We plan to place Ignite Cluster nodes only in main DCs (to the DC1 and DC2). DC1 and DC2 will have an equal number of Ignite Nodes.
What happens with Ignite Cluster when network segmentation occurs if 40GbE channel between main DCs DC1 and DC2 will be down?
For example, ZK3 node in DC3 is leader, ZK1 and ZK2 are followers, in this situation the leader node can communicate with both followers, followers lost connection with each other.
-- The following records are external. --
Ni 4.665 1.177 16.015
Ni 4.301 9.15 16.143
Ni 4.941 4.073 16.217
Ni 8.417 4.132 16.368
Os 1.826 6.95 16.43
Os 6.932 1.875 16.602
Os 2.938 2.746 16.801
Os 0.43 3.696 16.849
Os 6.317 8.059 17.22
Os 9.302 2.015 17.401
Ni 10.182 8.148 17.457
Os 8.114 10.037 17.46
Ni 1.165 1.343 17.604
Os 1.807 9.231 17.599
Os 3.101 5.134 17.669
Ni 8.261 6.343 17.791
Os 5.725 10.454 17.8
Os 5.619 5.799 17.852
Ni 3.772 7.671 18.01
Ni 5.057 2.538 18.126
Ni 3.386 0.598 18.327
Ni 0.674 5.742 18.3
Ni 7.129 3.911 18.367
Ni 10.194 10.314 18.561
Ni 1.747 3.485 18.871
Ni 7.327 1.473 19.016
O 9.583 6.209 19.488
Al 9.999 7.96 19.928
O 2.957 0.585 20.31
O 10.491 0.562 20.347
O 7.552 4.32 20.265
Al 9.167 4.894 20.579
O 1.182 8.365 20.633
Al 1.462 10.152 20.594
O 7.746 1.832 20.908
O 4.975 2.98 21.048
O 10.222 3.426 20.963
Al 9.477 1.751 21.069
Al 3.603 1.894 21.225
O 8.943 8.424 21.202
Al 6.7 3.21 21.469
O 6.284 7.447 21.509
O 2.624 3.363 21.619
O 0.899 5.902 21.57
O 3.567 6.034 21.691
Al 1.108 4.173 21.828
Al 2.078 7.26 21.777
Al 4.247 4.404 21.993
O 3.497 8.529 22.02
Al 7.529 8.629 22.136
O 8.915 5.584 22.227
O 6.098 4.811 22.316
Al 7.23 6.128 22.322
Al 4.711 7.278 22.3
O 1.562 10.465 22.45
O 4.027 1.076 22.817
O 9.445 1.225 22.836
O 6.957 10.06 22.81
Al 3.217 9.998 22.913
Al 10.437 6.169 23.207
O 6.603 2.321 23.271
Al 7.724 0.947 23.41
O 0.564 4.452 23.494
O 7.68 7.417 23.52
O 1.258 7.498 23.485
Al 0.4 0.607 23.588
O 4.337 3.831 23.766
Al 4.945 2.165 23.912
O 4.897 6.777 23.93
O 0.997 2.002 24.589
Al 5.109 5.252 24.639
O 3.147 9.403 24.583
Al 0.231 3.58 24.926
O 9.76 6.452 24.894
Al 1.543 8.513 24.957
O 0.579 10.063 25.02
Al 8.033 6.89 25.115
O 7.997 0.662 25.174
O 6.864 5.326 25.286
O 9.064 3.282 25.413
O 4.602 1.486 25.55
Al 4.093 10.186 25.871
Al 1.289 1.012 26.052
O 4.076 5.005 26.078
O 0.84 4.72 26.202
Al 8.011 4.41 26.289
O 5.607 9.602 26.274
Al 7.28 9.874 26.34
O 7.864 8.157 26.355
Al 8.652 1.777 26.464
O 1.326 7.602 26.507
Al 0.013 6.303 26.636
Al 2.473 4.444 26.738
O 2.546 0.036 26.797
O 2.527 2.693 26.807
O 10.439 1.635 27.049
O 8.677 5.875 27.023
Al 4.165 2.161 27.178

ZooKeeper Cluster keeps in the ensemble.
Ignite Cluster nodes from DC1 can communicate with ZK1 and ZK3 nodes and between each other in DC1. Ignite Cluster nodes from DC2 can communicate with ZK2 and ZK3 nodes and between each other in DC2.
How the split-brain situation will be resolved in this network segmentation case or we get two independent Ignite clusters?
Documentation https://apacheignite.readme.io/docs/zookeeper-discovery#section-failures-and-split-brain-handling tells:
Whenever a node discovers that it cannot connect to some of the other nodes in the cluster, it initiates a communication failure resolve process by publishing special requests to the ZooKeeper cluster. When the process is started, all nodes try to connect to each other and send the results of the connection attempts to the node that coordinates the process (the coordinator node). Based on this information, the coordinator node creates a connectivity graph that represents the network situation in the cluster. Further actions depend on the type of network segmentation.
Can the coordinator choose one of a half Ignite cluster as main in this case?